By Susana Vera and Emma Pinedo

VEGAS DE MATUTE, Spain (Reuters) -Jose Luis Cubo watched as forensic scientists dug up the body of a man his grandfather had helped to bury at the start of the Spanish Civil War in 1936 after an execution by fascist forces.

The remains pulled from a muddy pit in Vegas de Matute farmland, 75 km (47 miles) north of Madrid, are either those of Luis Garcia Hernandez, a 42-year-old teacher and union member, or of Julio Maroto Ortega, 60, a road worker, activists from non-profit group Historic Memory Recovery Association believe.

The exhumation is part of a drive started by victim associations in 2000 and picked up by the Socialist-led government in 2018 to revisit and resolve past crimes under fascist dictator Francisco Franco.

In Vegas de Matute, Cubo, 83, said his grandfather Lorenzo Cubo had seen a truck from the Falange fascist militia arrive in the area, then heard gunshots, and locals found the bodies and buried them when night fell.

"This area was known as the death zone. We continued to cultivate and harvest it. And where we thought they were buried, the wheat grew much more than around it," Cubo said.

Spanish society remains polarised by the legacy of Franco, whose death 50 years ago on Thursday led to democracy in Spain and its eventual accession to the European Union and NATO.

The government, which has been paying homage to victims, estimates it is roughly halfway through the ambitious project to dig up and dignify the bodies of people buried in mass graves during the 1936-39 civil war and Franco's four-decade-long rule.

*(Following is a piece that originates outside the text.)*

# Learned estimates of DFT results for materials that may not exist

According to ML-r²SCAN+rVV10, Au(001)/CuAl2-structured W2B(101) (remark: this method failed a lab check) has a work of adhesion (at most twice the metal's surface energy) of 2.77 J/m².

There is no official tally of people who disappeared during that time, but in 2008 former High Court Judge Baltasar Garzon put the likely number of victims at around 114,000.

The government believes only 20,000 are recoverable due to the passage of time, road construction and other factors.

Around 9,000 bodies have been found and the rest should be dug up in the next four years, State Secretary for Democratic Memory Fernando Martinez Lopez told Reuters.

Although only 700 have been identified, the government says every body's recovery is valuable, and that those which remain unidentified are placed in more formal memorial sites.

"Every mass grave we open, it's a wound that we close," Martinez said.